Assignment:
Using the text on clans in Somalia, decide whether each statement below agrees with it. For each one, answer yes or no and quote the words that settle it.
1. The most recent census was held in 1991.
2. The Haber Gedir and the Abgal belong to the same family.
3. A person can become a member of a clan by joining it.

Text shown:
It was clan animosities that tore down Somalia's last government in 1991, clan militias that humiliated American troops in 1993, bringing a troubled aid mission to a hasty end, and clan warfare that has consumed countless lives and reduced Mogadishu, Somalia's once- beautiful capital by the sea, to a pile of bullet-pocked bricks.
The government, which took the capital for the first time last month, is trying to address the clan problem head- on. It is using a mathematical formula based on rough estimates of the population (the last census was in 1975) to allocate parliamentary seats and ministerial posts on a clan basis, and plans to govern like that until the next elections, which are proposed for 2009.
But this approach is hardly original — and it does not have an encouraging history. It is the 14th attempt since 1991 to form a clan-based government; all the others have disappeared into a vortex of suspicion and violence.
The Green Line in Mogadishu, a blasted-out boulevard with blackened buildings on each side, is a monument to fratricide. It is the dividing line between two clans, the Haber Gedir and the Abgal, which are actually part of the same family.
The main Somali clans are divided into a dizzying number of subclans, sub-subclans and even sub-sub-subclans, and the term clan is loosely used for large family networks, like the Hawiye, and smaller ones, like the Ayr.
There is no definitive clan chart, with different clans disputing how they are interrelated, and Somalis argue over whether they have physical differences. But all clans are based on ancient genealogies. You cannot join a clan. You are born into one.
The Islamists, who seized power six months ago, had their own solution for this. They tried to submerge clan identities under the blanket of Islam, the one thing, besides language, that all Somalis share. They delivered more stability to Mogadishu in their short reign than the city had seen for a decade and a half.

Entries provided:

Computed values

Within hybrid DFT (HSE06), Nb2Ti3Ir (R-3m, #166) is found to have an elastic modulus C33 of 346.1 GPa, an elastic modulus C44 of 100.4 GPa, an isotropic Poisson ratio (VRH) of 0.285, an aggregate compressional wave velocity V_P of 5.949 km s⁻¹, a transverse wave speed c_T in a polycrystalline solid of 3.261 km s⁻¹ and a Debye characteristic temperature from elastic data of 423.0 K.
Within hybrid DFT (HSE06), Zn2ZrO4 (Imma, #74) is found to have a volume of 11.9 Å^3/atom.
Within hybrid DFT (HSE06), HfPd2Ag (P4/mmm) is found to have a computed energy band gap of 0.00 eV.
Within hybrid DFT (HSE06), Pd4Cu2InSn (Cmmm) is found to have a computed energy band gap of 0.00 eV.
Within DFT (LDA), Pt2Mo-type VNi2 is found to have an electronic density of states near the Fermi level (within about 0.2 eV) of 0.858 states/eV per atom and a ⟨v_F⟩ of 3.494 10⁵ m/s.
Ti2VC2Si (P-6m2, #187) was studied in hybrid DFT (HSE06), where its volume equals 11.2 Å^3/atom.
Within SevenNet-l3i5 (machine-learned potential), Bi4S3O4 (Amm2, #38) is found to have a minimum optical phonon frequency ω_min at the Γ point (imaginary modes negative) of 32.99 cm-1.
Hg2Ga2S3Se (Cm) was studied in r²SCAN+rVV10 (remark: without LO-TO splitting), where its top zone-centre optical mode equals 349 cm-1.
Within DFT (r2SCAN), V2Mn3Al (Cmmm, #65) (-0.8% uniaxial strain along [100]) (remark: doubtful) is found to have a largest Mn–ligand distance in the first coordination shell of 3.043 Å and an average transverse strain of 0.114 %.
NbRu2Pt (P4/mmm, #123) was studied in LAK, where its formation energy equals -0.44 eV atom⁻¹.
MgGeO3 (R32) (on the lattice of MgSiO3) was studied in PET-OMat-S (machine-learned potential), where its minimum optical phonon frequency ω_min at the Γ point (imaginary modes negative) equals 241.8 cm-1.
B5N4As (I-4m2, #119) was studied in DFT (r2SCAN), where its volume equals 7.2 Å^3/atom.
Cu2Ag2In (Cm, #8) was studied in hybrid DFT (HSE06), where its electronic density of states near the Fermi level (within about 0.4 eV) equals 0.237 states/eV per atom and its highest Γ-point phonon frequency of the simulation cell equals 170.5 cm-1.
Cs3RbAg2P2 (Pm, #6) was studied in hybrid DFT (HSE06), where its bulk modulus B_0 equals 18 GPa.
CSi3 (P-4m2, #115) was studied in DFT-PBEsol, where its volume equals 14.5 Å^3/atom.
K2HSI (P21/m) was studied in DFT (LDA), where its direction-averaged hole mass m_h (harmonic mean) equals 0.999 m₀.
Within DFT (LDA), B3 AlP is found to have a one-third of the trace of the high-frequency dielectric tensor of 8.414, a mean long-wavelength refractive index of 2.901 and an extraordinary minus ordinary refractive index of 0.000. As measured, it has an electronic permittivity of 7.54 and a refractive index of 3.03 (near the band gap wavelength).
LiScTe2 (P3m1, #156) was studied in PET-OMat-S (machine-learned potential), where its elastic modulus C44 equals 1.70 GPa and its isotropic Poisson ratio (VRH) equals 0.379.
SnPbCd2SeTe3 (Pm) was studied in DFT-PBEsol, where its aggregate compressional wave velocity V_P equals 2.850 km s⁻¹, its transverse wave speed c_T in a polycrystalline solid equals 1.384 km s⁻¹ and its Debye characteristic temperature from elastic data equals 144.4 K.
Within hybrid DFT (HSE06), Ta5Pb (Cmmm, #65) is found to have a bulk modulus B_0 of 192 GPa.
Lu3FeSb (P4/mmm, #123) (on the lattice of La3FeSb) was studied in DFT (LDA), where its electronic density of states near the Fermi level (within about 0.2 eV) equals 1.059 states/eV per atom.
HgZn2SSe2 (P3m1, #156) was studied in RPA@r²SCAN, where its formation energy equals -0.69 eV atom⁻¹.
CrB-type ZrSi (+3% biaxial strain in the (010) plane, other dimensions held) was studied in WC, where its electronic density of states near the Fermi level (within about 0.2 eV) equals 0.336 states/eV per atom.
Within hybrid DFT (HSE06), TlInZnSiTe4 (I222, #23) (+1% uniaxial strain along [100]) is found to have a largest Zn–ligand distance in the first coordination shell of 2.700 Å and an average transverse strain of -0.249 %.
MgGeTeO6 (P312, #149) was studied in WC, where its computed energy band gap equals 2.77 eV.
H2As2ZrO6 (P-3m1) (on the lattice of H2P2ZrO6) was studied in HSE06+D3, where its mean nearest-neighbour (NN) spacing equals 1.631 Å and its average As-site bond length (4 nearest neighbors) equals 1.615 Å.
Within vdW-DF2, CsRbNa2S2 (P4mm) is found to have a formation energy of -1.31 eV atom⁻¹.
MgGaScSe2Te2 (C2, #5) was studied in DFT-PBEsol, where its formation energy equals -0.81 eV atom⁻¹.
CuHg2GaTeS3 (Cm, #8) was studied in PET-OMat-S (machine-learned potential), where its volume equals 25.0 Å^3/atom.
HfZr3In2 (P-3m1, #164) was studied in PET-OMat-S (machine-learned potential), where its volume equals 22.3 Å^3/atom.
HfSe2Br2 (C2/m, #12) was studied in rVV10, where its volume equals 27.6 Å^3/atom.
MgYAl (P63/mmc, #194) was studied in DFT (r2SCAN), where its computed energy band gap equals 0.00 eV.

Output:
1. No: "the last census was in 1975"
2. Yes: "the Haber Gedir and the Abgal, which are actually part of the same family"
3. No: "You cannot join a clan. You are born into one."